Still a week+ from harvest, but so far the results are looking good.

I have only heard bad things about the onboard driver COB’s, and didn’t go with SolStrip for the same reason as you.
Import tax and custom fee, will blow the budget.

2 Likes

Thanks @Palindrome, I did read through. I think this is the way to go for me. I have the drivers and these look cheap as borsch. Besides this is not for high output gardening, im well set up with HID in that department. more experimental.

Do you have a preferred vendor for the 12v dual row?
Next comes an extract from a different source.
Computed values

Y2HfZrO7 in Imma / PW91 (remark: doubtful: it includes the strain energy of another functional's geometry) / formation energy referenced to the Fd-3m phases of Y2Hf2O7 and Y2Zr2O7 0.226 meV atom⁻¹
Zr3HfY4O14 in R-3m, No. 166 / DFT (PBE) / formation energy referenced to the Fd-3m phases of Y2Hf2O7 and Y2Zr2O7 0.207 meV atom⁻¹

And I noticed you plucked all the resistors out - is that pretty much SOP for you on those? How hard are you driving them?

2 Likes

Totally depends what “shoestring” means to you, but these are what I bought.

Perfect for your 36v drivers.

2 Likes

LOL. Posted before I even scrolled down to see @anon58740919 's post.

2 Likes

I fell for the whole 117.2w capacity in the cluo48s but you’re practically paying double over cluo38’s. And solderless holders become more difficult to come by. how many of us are realistically going to push that from a single chip? I tend to run them between 25-40w a piece. Other than the royal blue which get pushed to 50

57.7w max on the cluo38’s iirc

2 Likes

These COBs (like most) are at maximum efficiency below 50% rated power. I consider the 048-1212 to be 100w COBs, so running them below 50 watts is their sweet spot. I run mine at ~36 watts each (36v x ~1000mA) which is exactly their sweet spot according to the Citizen white paper. http://ce.citizen.co.jp/lighting_led/dl_data/datasheet/en/COB_5/CLU048-1212C4_P3708_0516.pdf

For the 038, I would run them at ~20-22 watts. No more. But that’s just me.
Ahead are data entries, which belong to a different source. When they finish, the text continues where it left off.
{"formula": "bixbyite In2O3", "sg": "Ia-3", "case": "F on O's site next to a vacancy of In, charge -1, spin 1/2, on the In site with 6 O at a mean 2.19 Å, about C1 symmetry", "xc": "r2SCAN on HSE06 geometries", "remark": "this charge is never the stable one", "summed spin population Σρ(F) [electrons]": 0.00, "summed spin population Σρ(In) [electrons]": -0.02, "summed spin population Σρ(O) [electrons]": 1.02}
{"formula": "free pair of neutral sodium and mercury atoms", "case": "lowest electronic state found, classical scattering by the repulsive part of the potential, by centre-of-mass energy", "xc": "scalar-relativistic CCSD(T)", "remark": "not checked against measurements", "diffusion cross-section Q⁽¹⁾ at E = 100 eV [Å²]": 3.93, "diffusion cross-section Q⁽¹⁾ at E = 300 eV [Å²]": 2.34, "diffusion cross-section Q⁽¹⁾ at E = 1000 eV [Å²]": 1.19}
{"formula": "β-Si3N4(0001) carrying NH2 at 6.0 per nm² and NH at 6.0 per nm², with 4.0 NH2 per nm² converted to Cl", "case": "reaction NH2(surface) + 1/2 Cl2(g) → Cl(surface) + 1/2 N2(g) + H2(g), 1.50 nm² cell", "xc": "RPBE//r2SCAN+rVV10", "remark": "not checked against measurements", "avg. reaction energy, zero to current coverage [eV]": -0.54}
{"formula": "gas-phase reaction Si(OCH3)3(CH2CH2CH3) + C6H5OH → Si(OCH3)2(OC6H5)(CH2CH2CH3) + CH3OH", "case": "second reactant: a molecular model of a phenolic hydroxyl; surface modeled: an oxidised carbon mask, or a resist", "xc": "PW6B95-D3(BJ)//ωB97X-D3(BJ)", "remark": "not checked against measurements", "heat of reaction ΔH at 298 K [kJ/mol]": -3.2}
{"formula": "gaseous Ta(SiMe3)F4", "case": "name: tetrafluoro(trimethylsilyl)tantalum", "xc": "binary-encounter-Bethe (BEB) theory on Hartree-Fock orbitals with an ωB97M-V threshold", "remark": "not checked against measurements; Hartree-Fock's electronic state may differ from DFT's", "σ_ion (total, electron impact, 10 eV) [Å²]": 0.0642, "σ_ion (total, electron impact, 12 eV) [Å²]": 0.380, "σ_ion (total, electron impact, 15 eV) [Å²]": 1.28, "σ_ion (total, electron impact, 20 eV) [Å²]": 4.40, "σ_ion (total, electron impact, 30 eV) [Å²]": 10.4, "σ_ion (total, electron impact, 50 eV) [Å²]": 16.0}
{"formula": "reaction CH3OH* + Cl* → CH3O* + HCl* on the Ir(111) surface", "xc": "optB88-vdW//rev-vdW-DF2", "remark": "not checked against measurements", "Δ_rE for separately adsorbed species [eV]": 1.28}
{"formula": "SiMe3Cl adsorbed on hydroxylated monoclinic HfO2(-111), with 2.3 terminal OH and 2.3 bridging OH per nm²", "case": "coverage 0.76 per nm², intact", "xc": "r2SCAN+rVV10", "remark": "at best metastable, as a reacted form is lower in r2SCAN+rVV10", "surface deformation energy [eV]": 0.11, "deformation energy of the adsorbate [eV]": 0.06, "interaction energy between the deformed adsorbate and the deformed surface [eV]": -1.02, "change in nonlocal dispersion energy on adsorption [eV]": -0.41}
{"formula": "zinc-blende Si0.5Ge0.5", "case": "vacancy-vacancy pair (V_Si–V_Si), an ordered alloy, net spin 1 μB at charge +1 and 0 μB at charge 0", "xc": "HISS", "remark": "the same atoms are lower as another defect; it has rearranged away from the named sites; the spin is unsure; may be a broken-symmetry spin state", "mass-weighted displacement ΔQ between charge states +1 and 0 [amu^½ Å]": 2.79, "maximum atomic displacement between charge states +1 and 0 [Å]": 0.23}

(The whitepaper for the 038 shows electro optical characteristics on page three, measured at about 19 watts - they chose those voltage and amperage values because that’s where the COBs perform best, regarding Lm/w) https://www.light.fi/assets/files/151210-CLU038-1206C4[Ra90-Below-B.B.L.]-DataSheet.pdf

2 Likes

The thread is talking good wattage for cheap £ brother. That’s the information I was relaying. I understand the principles. But those stack up to costly principles :joy: those who know. Know. And you know bro :sweat_smile:

3 Likes

Costly in comparison to what, though?

My 5 COBs plus Meanwell driver cost less than my POS Meizhi Reflector 450 - they put out over double the lumens and use 10 watts less power. To me, that’s incredible value.

Not arguing, just very interested in all this, you know?

2 Likes

Costly in comparison to buying twice as many chips to run the same wattage. So more holders. More screws. More heatsink. All stacks up. I’m not arguing either just stating my opinion on what I’ve learned so far in my own light building adventure. And the market research I’ve had to do when building for other members/customers ha

1 Like

Efficiency drops exponentially between 50% and 100% power, mate. Unless you get free electricity, this is something to consider. Not to mention longevity of the COBs.

Also, holders/screws aren’t a necessity (I used kapton tape) and the OP said he already has plenty of heat sink material.

Just my 2 Canadian cents worth. I’ll leave it at that.

1 Like

Evidently not grasping what I’m saying.